• [Task] According to the text about Smriti and the BJP, in which city did the national executive meet while she was in Goa?
[Opening Extracted text section]
There is also the story of a verbal cat fight inside the national headquarters of the BJP with another woman leader and an older account of Smriti pushing out a woman who had come to a Mahila Morcha meeting when she was in charge. An important BJP member also tells a more recent tale of writing to two ministries on a matter involving women. There was no reply from the HRD ministry though the home ministry sent a prompt letter.
Colleagues complain that Smriti does not respond to their requests for appointments. Says a BJP insider, “If she thinks someone may not be important in the larger scheme of things she will not give time. If she imagines someone is against her, she will sometimes not greet him or her. But till now in internal meetings or public rallies where the prime minister was present, she would carry herself like the queen bee of the proceedings. That is why people are quite pleased that Amitbhai has kicked her out of the national executive.”
Kicked out or kept out, it certainly was a loss of face for Smriti.
And it is now publicly known that while the executive met in Bangalore last week to discuss the land acquisition logjam among other issues, Smriti was in Goa and while there went shopping for some clothes. Till this point it’s all pretty regular stuff. But then the nation (or those who watch TV news) came to know that she was shopping when she made a public scene at an outlet of the Fabindia chain in Goa, where she claimed that the security camera was aimed at those who were trying out clothes in the trial rooms; she suggested that ‘peeping toms’ were violating privacy; the store claims the camera was directed at the door of the trial rooms to detect shoplifting. It’s now a police case and so the last word on ‘Smriti in Fabindia’ has not been heard.
But lots was said on the issue from within the BJP. MP Meenakshi Lekhi tweeted: “Do I smell a rat to obfuscate the BJP national executive meeting? Attempts being made not to cover NE meeting, instead cover some inane issues.” With peeping toms and rats in it, the story was certainly compelling. A member of the NE told Outlook, “Many people at the meeting wondered if Smriti had just had a tantrum and taken her temper out on Fabindia since she can’t shout at Amit Shah and throw files at him.” There have been remarks about Smriti imagining she is the “Jhansi ki Rani about to lop off four heads with her sword”. The punchline of this joke is that this rani may only injure her own head.
A senior BJP leader puts it quite bluntly, “She is very charismatic, bright and hard-working. But she seems to love a fight and that is something that is not required in peacetime. She seems to like controversy as it keeps her in the news. But her PR is so bad. Instead of charming people who come to meet her, she makes them uncomfortable. She is talented, so we are hoping to get her to change her ways.”
Pramod Mahajan was Smriti’s first patron in politics. After his death, she worked hard to get herself into Modi’s good books.
[Closing Extracted text section]
[Opening Excerpted data section]
Formula, Functional, Remark, EWF [eV]
W3Mg on a-SiO2, ML-DFT-r2SCAN, a learned potential made the glass; this method failed a lab check, 3.45
AlIn on a-ZrO2, ML-DFT-r2SCAN, a learned potential made the glass; this method failed a lab check, 3.71
In3Ni on amorphous ZrO2, ML-DFT-r2SCAN, a learned potential made the glass; this method failed a lab check, 4.02
Au3Cr on a-Al2O3, ML-DFT-r2SCAN, a learned potential made the glass; this method failed a lab check, 4.65
largely disordered LuTi on amorphous Al2O3 with 2 O/nm² between them, ML-DFT-r2SCAN, a learned potential made the glass; this method failed a lab check, 3.26
AgSr on a-Al2O3, ML-DFT-r2SCAN, a learned potential made the glass; this method failed a lab check, 3.28
"Ba3Ti on a-ZrO2, interfacial oxygen 7 nm⁻²", ML-DFT-r2SCAN, a learned potential made the glass; this method failed a lab check, 3.50
Cr3Ni on a-Al2O3, ML-DFT-r2SCAN, a learned potential made the glass; this method failed a lab check, 4.20
largely disordered LaY on amorphous Al2O3, ML-DFT-r2SCAN, a learned potential made the glass; this method failed a lab check, 3.29
CuMg on a-Al2O3, ML-DFT-r2SCAN, a learned potential made the glass; this method failed a lab check, 3.42
"crystalline VWN2 on a-ZrO2, interfacial oxygen 2 nm⁻²", ML-DFT-r2SCAN, a learned potential made the glass; this method failed a lab check, 4.17
"Al3Ga on a-Al2O3, interfacial oxygen 4.5 nm⁻²", ML-DFT-r2SCAN, a learned potential made the glass; this method failed a lab check, 3.62
Co3Pt on a-HfO2, ML-DFT-r2SCAN, a learned potential made the glass; this method failed a lab check, 4.51
Ni3La on amorphous HfO2 with 7 O/nm² between them, ML-DFT-r2SCAN, a learned potential made the glass; this method failed a lab check, 3.96
largely disordered Zr3Rh on a-HfSiO4, ML-DFT-r2SCAN, a learned potential made the glass; this method failed a lab check, 3.89
largely disordered RuY on a-HfSiO4, ML-DFT-r2SCAN, a learned potential made the glass; this method failed a lab check, 3.70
[Closing Excerpted data section]
• [Solution for this task] The national executive met in Bangalore.